■ REQUIRED WORK ■
Answer these from the notes on musical instruments.
(a) When piano tuners "stretch octaves", what do they do to notes higher than the reference octave, and what do they do to notes lower than it?
(b) Which flute was used in class to demonstrate combining a fipple with an embouchure?
(c) Which instrument is heard in the background with the Bombarde?

■ PASSAGE TO READ ■
The action on a piano. You can "play" it here. You are responsible for understanding: the hammer (why is it covered in felt?), the key, the damper and, of course, the string.

Why do piano tuners "stretch octaves"? (See diagram to the right.) They actually sharpen notes higher than a reference octave (around the middle of the piano) and flatten notes lower than that octave.

Click on the image to see it larger.

## A tour of musical instruments

It's always dangerous to post Youtube videos here as they can change quickly (such as get yanked), but here are some fun ones used in class:

Shakuhachi flute used in class to demonstrate combining a fipple with an embouchure.

The aptly named Bombarde (with a VERY high pitched bagpipe in the background)

Modern "Celtic Rock" with a Bagpipe

Macedonian pipes, worth a chuckle. Makes you wonder: what are the drone pipes coming out of?

■ SUPPLIED INFORMATION ■
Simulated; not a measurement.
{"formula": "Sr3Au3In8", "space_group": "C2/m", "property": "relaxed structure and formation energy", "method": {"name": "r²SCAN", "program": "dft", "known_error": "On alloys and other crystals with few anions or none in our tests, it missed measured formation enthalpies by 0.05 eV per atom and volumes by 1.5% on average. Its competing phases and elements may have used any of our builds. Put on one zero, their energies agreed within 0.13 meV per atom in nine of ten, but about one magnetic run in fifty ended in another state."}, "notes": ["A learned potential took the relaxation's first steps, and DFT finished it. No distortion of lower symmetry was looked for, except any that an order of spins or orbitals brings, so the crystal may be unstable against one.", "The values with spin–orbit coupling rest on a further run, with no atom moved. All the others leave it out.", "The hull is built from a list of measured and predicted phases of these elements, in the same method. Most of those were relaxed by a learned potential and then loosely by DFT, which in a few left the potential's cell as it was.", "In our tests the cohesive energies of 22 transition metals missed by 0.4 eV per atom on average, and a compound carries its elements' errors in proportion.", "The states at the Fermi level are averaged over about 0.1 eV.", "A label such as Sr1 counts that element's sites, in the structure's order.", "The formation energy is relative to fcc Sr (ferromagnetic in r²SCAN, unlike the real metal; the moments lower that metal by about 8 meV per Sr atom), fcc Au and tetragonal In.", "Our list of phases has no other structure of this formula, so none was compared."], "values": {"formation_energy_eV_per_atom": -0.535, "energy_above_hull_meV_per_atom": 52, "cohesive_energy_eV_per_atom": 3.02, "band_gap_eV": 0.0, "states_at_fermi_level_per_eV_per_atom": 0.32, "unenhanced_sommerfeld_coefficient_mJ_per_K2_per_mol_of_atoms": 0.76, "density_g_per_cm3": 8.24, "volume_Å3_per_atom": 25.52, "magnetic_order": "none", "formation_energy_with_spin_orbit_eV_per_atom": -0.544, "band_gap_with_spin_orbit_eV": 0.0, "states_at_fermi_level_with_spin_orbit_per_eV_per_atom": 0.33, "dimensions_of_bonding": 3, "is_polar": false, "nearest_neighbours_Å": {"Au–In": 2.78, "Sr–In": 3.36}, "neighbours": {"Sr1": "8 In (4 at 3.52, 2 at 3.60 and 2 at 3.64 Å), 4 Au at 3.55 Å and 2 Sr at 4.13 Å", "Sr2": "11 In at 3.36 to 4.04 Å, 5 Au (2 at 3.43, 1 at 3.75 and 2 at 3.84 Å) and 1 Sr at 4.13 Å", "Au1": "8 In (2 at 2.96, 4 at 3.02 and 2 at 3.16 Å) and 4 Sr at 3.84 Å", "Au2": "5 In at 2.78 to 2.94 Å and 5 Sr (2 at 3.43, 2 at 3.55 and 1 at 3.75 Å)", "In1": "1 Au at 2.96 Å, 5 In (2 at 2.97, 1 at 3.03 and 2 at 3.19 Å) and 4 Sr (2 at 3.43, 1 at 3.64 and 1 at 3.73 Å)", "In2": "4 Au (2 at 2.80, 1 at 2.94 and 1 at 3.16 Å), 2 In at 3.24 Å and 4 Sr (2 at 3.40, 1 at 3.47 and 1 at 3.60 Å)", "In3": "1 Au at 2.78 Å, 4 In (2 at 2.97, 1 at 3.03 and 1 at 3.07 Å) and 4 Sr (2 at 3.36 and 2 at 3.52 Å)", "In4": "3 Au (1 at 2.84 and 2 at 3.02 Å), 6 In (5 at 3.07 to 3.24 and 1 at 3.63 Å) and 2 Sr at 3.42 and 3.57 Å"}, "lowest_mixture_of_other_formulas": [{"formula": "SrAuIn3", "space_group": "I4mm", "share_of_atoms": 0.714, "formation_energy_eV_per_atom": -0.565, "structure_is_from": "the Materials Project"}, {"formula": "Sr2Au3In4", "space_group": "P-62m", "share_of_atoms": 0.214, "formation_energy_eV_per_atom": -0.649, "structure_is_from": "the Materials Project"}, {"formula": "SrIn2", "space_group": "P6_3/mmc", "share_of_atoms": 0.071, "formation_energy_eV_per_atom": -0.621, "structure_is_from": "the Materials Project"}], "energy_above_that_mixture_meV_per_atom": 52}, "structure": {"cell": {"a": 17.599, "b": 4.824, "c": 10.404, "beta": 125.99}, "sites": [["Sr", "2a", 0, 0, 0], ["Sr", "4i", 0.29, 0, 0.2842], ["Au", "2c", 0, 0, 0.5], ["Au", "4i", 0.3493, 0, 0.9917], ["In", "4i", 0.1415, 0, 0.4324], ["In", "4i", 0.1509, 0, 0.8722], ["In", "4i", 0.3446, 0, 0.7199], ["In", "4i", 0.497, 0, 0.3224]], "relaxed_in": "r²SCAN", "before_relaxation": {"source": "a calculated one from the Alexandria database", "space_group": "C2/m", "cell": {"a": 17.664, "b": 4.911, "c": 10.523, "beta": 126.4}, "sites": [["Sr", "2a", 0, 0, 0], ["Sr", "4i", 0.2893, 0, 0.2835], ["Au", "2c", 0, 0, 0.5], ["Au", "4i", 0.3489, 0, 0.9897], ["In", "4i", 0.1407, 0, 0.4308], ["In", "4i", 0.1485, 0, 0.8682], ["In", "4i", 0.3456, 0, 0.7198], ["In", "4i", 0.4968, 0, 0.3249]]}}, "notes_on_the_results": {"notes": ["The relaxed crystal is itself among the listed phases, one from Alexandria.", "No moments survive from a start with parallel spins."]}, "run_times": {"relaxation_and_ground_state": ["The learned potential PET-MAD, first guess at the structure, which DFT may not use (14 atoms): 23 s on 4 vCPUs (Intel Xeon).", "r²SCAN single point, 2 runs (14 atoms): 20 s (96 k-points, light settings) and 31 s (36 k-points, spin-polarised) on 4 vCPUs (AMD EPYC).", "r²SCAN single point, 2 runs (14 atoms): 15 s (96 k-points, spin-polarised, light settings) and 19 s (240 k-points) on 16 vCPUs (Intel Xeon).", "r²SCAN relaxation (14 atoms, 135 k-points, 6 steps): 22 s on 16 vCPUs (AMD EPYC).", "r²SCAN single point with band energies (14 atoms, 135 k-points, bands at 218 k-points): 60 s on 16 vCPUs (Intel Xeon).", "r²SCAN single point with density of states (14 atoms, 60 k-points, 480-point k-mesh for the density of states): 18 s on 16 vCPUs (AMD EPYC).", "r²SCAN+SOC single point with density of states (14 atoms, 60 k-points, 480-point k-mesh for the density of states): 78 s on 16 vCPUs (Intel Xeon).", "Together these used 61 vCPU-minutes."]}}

■ EXERCISE ANSWER ■
(a) They sharpen the notes higher than the reference octave and flatten the notes lower than it.
(b) The Shakuhachi flute was used.
(c) A very high pitched bagpipe is heard in the background.